Observatorio Vulcanológico y Sismológico graphic Green dot indicated estimated epicenter.

Tuesday saw a flurry of moderate earthquakes in Costa Rica including one at the sensitive mouth of the Gulf of Nicoya. In the Pacific offshore from Chiapas, México, monitoring stations recorded a 5.8 to 6.3 quake at 4:43 p.m. Costa Rica time.

The Observatorio Vulcanológico y Sismológico de Costa Rica said that the larger quake was about 510 kilometers (316 miles) northwest of La Cruz, Guanacaste.

The Gulf of Nicoya quake was in about the same area as one last Nov. 2 and also one March 25, 1990, that was estimated at 7.0 magnitude and caused substantial damage on the peninsula.

The Laboratorio de Ingeniería Sísmica estimated the epicenter at the mouth of the gulf to be about 27.5 kilometers (16 miles) east of Cabo Blanco at the peninsula’s tip and 25.7 kilometers (17 miles) west southwest of Jacó in the central Pacific coast. The quake took place at 4:08 p.m., said the Laboratorio, which said the magnitude was 3.0. The Observatorio Vulcanológico y Sismológico estimated the magnitude at 2.7.

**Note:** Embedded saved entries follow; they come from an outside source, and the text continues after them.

Compound, Space group, System, Functional, Remark, Result, experiment
rock-salt LaSe, "Fm-3m, cubic", -, PBEsol, -, average DOS within approximately ±0.2 eV of the Fermi level 0.607 states/eV per atom; mean magnitude of the group velocity on the Fermi surface 6.720 10⁵ m/s; arithmetic mean of the Voigt and Reuss shear moduli 34.94 GPa; VRH Young's modulus 91.15 GPa; elastic modulus C11 195.3 GPa; elastic modulus C12 18.86 GPa, -
InGaN2, P3m1, +2.4% biaxial strain in the (0001) plane, PBE, -, energy relative to the unstrained structure 13.12 meV/atom; average in-plane stress (tensile positive) 6.353 GPa; directional harmonic mean hole mass ⟨1/m_h*⟩⁻¹ 0.141 m0, -
cubic thallium sodium rhodium fluoride (Tl2NaRhF6), "Fm-3m, cubic", -, HSE06, -, calculated E_gap 3.98 eV, -
trigonal intermetallic Ag2CuRu, "P3m1, trigonal", -, PET-OMat-S (machine-learned potential), without LO-TO splitting, ω_max(Γ) 224 cm⁻¹, -
beta-tin Si, "I41/amd, tetragonal", -, PBEsol, -, bulk elastic modulus 115 GPa, "Si (diamond, Fd-3m): bulk modulus = 98.8 GPa"
hcp Li, -, -, r²SCAN, -, volume per atom 21.0 A^3/atom, "volume = 21.34 Å³/atom (78 K, diffraction)"
zinc-blende InAs, "F-43m, cubic", -, PET-OMAD-S (machine-learned potential), -, polycrystalline longitudinal sound velocity 4.003 km/s; v_t (polycrystal) 2.172 km/s; θ_D from the mean sound velocity 236.9 K, "longitudinal speed of sound = 4.28 km/s, transverse speed of sound = 2.35 km/s, Debye temperature = 249 K (bulk value)"
antifluorite Na2Te, -, at 1.5 GPa, HSE06@PBE, -, calculated E_gap 3.04 eV, -
WMoAgAl5, P4/mmm, -, PBEsol, doubtful, average DOS within approximately ±0.2 eV of the Fermi level 0.157 states/eV per atom, -
MoP, P-6m2, "+1.5% uniaxial strain along [1-100], other dimensions held", PBEsol, -, resistivity ρ at 300 K 10.7 uOhm cm, -
rhombohedral GeSe, R3m, -, PET-OMAD-S (machine-learned potential), -, volume per atom 22.0 A^3/atom, GeSe (Pnma): volume = 22.57 Å³/atom (diffraction)
K2Te, Fm-3m, -, GW (G0W0 from PBE), -, calculated minimum direct band gap 3.792 eV, -
rock-salt TiC, Fm-3m, at 12 GPa, PET-OMAD-S (machine-learned potential), -, volume per atom 9.5 A^3/atom, TiC (Fm-3m) at ambient pressure: volume = 10.13 Å³/atom (diffraction)
tetragonal scandium gallium nitride (Sc2GaN3), "I4/mmm, tetragonal", -, GLLB-SC, -, calculated E_gap 1.89 eV, -
cubic intermetallic Ga3Pt, "Pm-3n, cubic", -, PBEsol, -, average DOS within approximately ±0.2 eV of the Fermi level 0.393 states/eV per atom, -
sphalerite (ZnS), -, -, PBEsol, -, orientation-averaged phonon thermal conductivity at 300 K 42.62 W/(m·K); direction-averaged lattice contribution to the thermal conductivity at 300 K with every element isotopically pure 49.48 W/(m·K), "thermal conductivity = 0.27 W/(cm K) (cubic, 300 K)"
tetragonal calcium palladium silicide (CaPd2Si2), "I4/mmm, tetragonal", same cell size and shape as CaNi2Si2, r²SCAN, -, ρ_0 × λ (∥ c) 10.75 10⁻¹⁶ Ω m², -
delta-WC, -, -, r²SCAN, -, "ρ_ab (phonon-limited, 300 K) 12.93 uOhm cm; e-ph resistivity at 300 K (I ∥ c) 12.65 uOhm cm; total EPC strength λ 0.159; electronic MFP λ_e (T = 300 K) 25.12 nm", "resistivity = 20 μΩ cm (δ-WC, hexagonal), resistivity = 19 μΩ cm"
zinc-blende ZnSe, -, -, PBEsol, -, calculated minimum direct band gap 1.239 eV, band gap = 2.7 eV (bulk)
tetragonal intermetallic NbIr2Al, "P4/mmm, tetragonal", -, WC, -, average DOS within approximately ±0.2 eV of the Fermi level 0.461 states/eV per atom; mean magnitude of the group velocity on the Fermi surface 6.679 10⁵ m/s, -
cubic SrF2, Fm-3m, -, PBEsol, -, directional harmonic mean hole mass ⟨1/m_h*⟩⁻¹ 2.115 m0; arithmetic mean of the Voigt and Reuss shear moduli 34.49 GPa; VRH Young's modulus 89.58 GPa; elastic modulus C11 126.1 GPa; elastic modulus C12 48.23 GPa, "shear modulus = 35 GPa (298 K, ultrasonic pulse superposition), Young's modulus = 89 GPa, C11 = 123.5 GPa (fluorite, single crystal, 300 K, ultrasonic), C12 = 44.6 GPa (at room temperature, on a single crystal)"
trigonal vanadium molybdenum aluminum nitride (V3MoAl2N2), "P3m1, trigonal", -, r²SCAN, -, average DOS within approximately ±0.2 eV of the Fermi level 0.679 states/eV per atom, -
cubic titanium platinum silicide (TiPtSi), "F-43m, cubic", -, PBEsol, -, volume per atom 16.6 A^3/atom, -
KF, Fm-3m, -, HSE06@PBE, -, calculated E_gap 8.44 eV, "band gap = 11.0 eV (rock-salt, approximate)"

There were two other felt quakes Tuesday. The first was at 43 minutes after midnight near San Carlos de Tarrazú. The magnitude was estimated at 2.5 by the Observatorio. A bit more than an hour later, at 1:46 a.m., a quake took place northeast of Golfito in the southern mountains. The Observatorio said the magnitude was 2.5.

Earthquake experts have been predicting a major event somewhere in the Gulf of Nicoya or further to the north. There was a flurry of quakes at the mouth of the gulf Nov. 2 with the largest being estimated at 5.4. Earthquake scientists do not see these events as a sign of bigger quakes to come, but many residents think that these smaller quakes take the pressure off the internal stresses of the earth’s crust, and they welcome them.

Costa Rica is one of the most earthquake-prone and volcanically active countries in the world, according to the University of California at Santa Cruz, which has studied the area extensively. Just off the west coast is the Middle America Trench, where a section of the sea floor called the Cocos Plate dives beneath Central America, generating powerful earthquakes and feeding a string of active volcanoes, said researchers. This type of boundary between two converging plates of the earth’s crust is called a subduction zone ― and such zones are notorious for generating the most powerful and destructive earthquakes.

Scientists have been trying to prepare Nicoya residents for what they believe is an inevitable major earthquake. In fact, the Red Sismológica Nacional at the Universidad de Costa Rica held general meetings for Nicoya residents a year ago to alert them and suggest ways to prepare.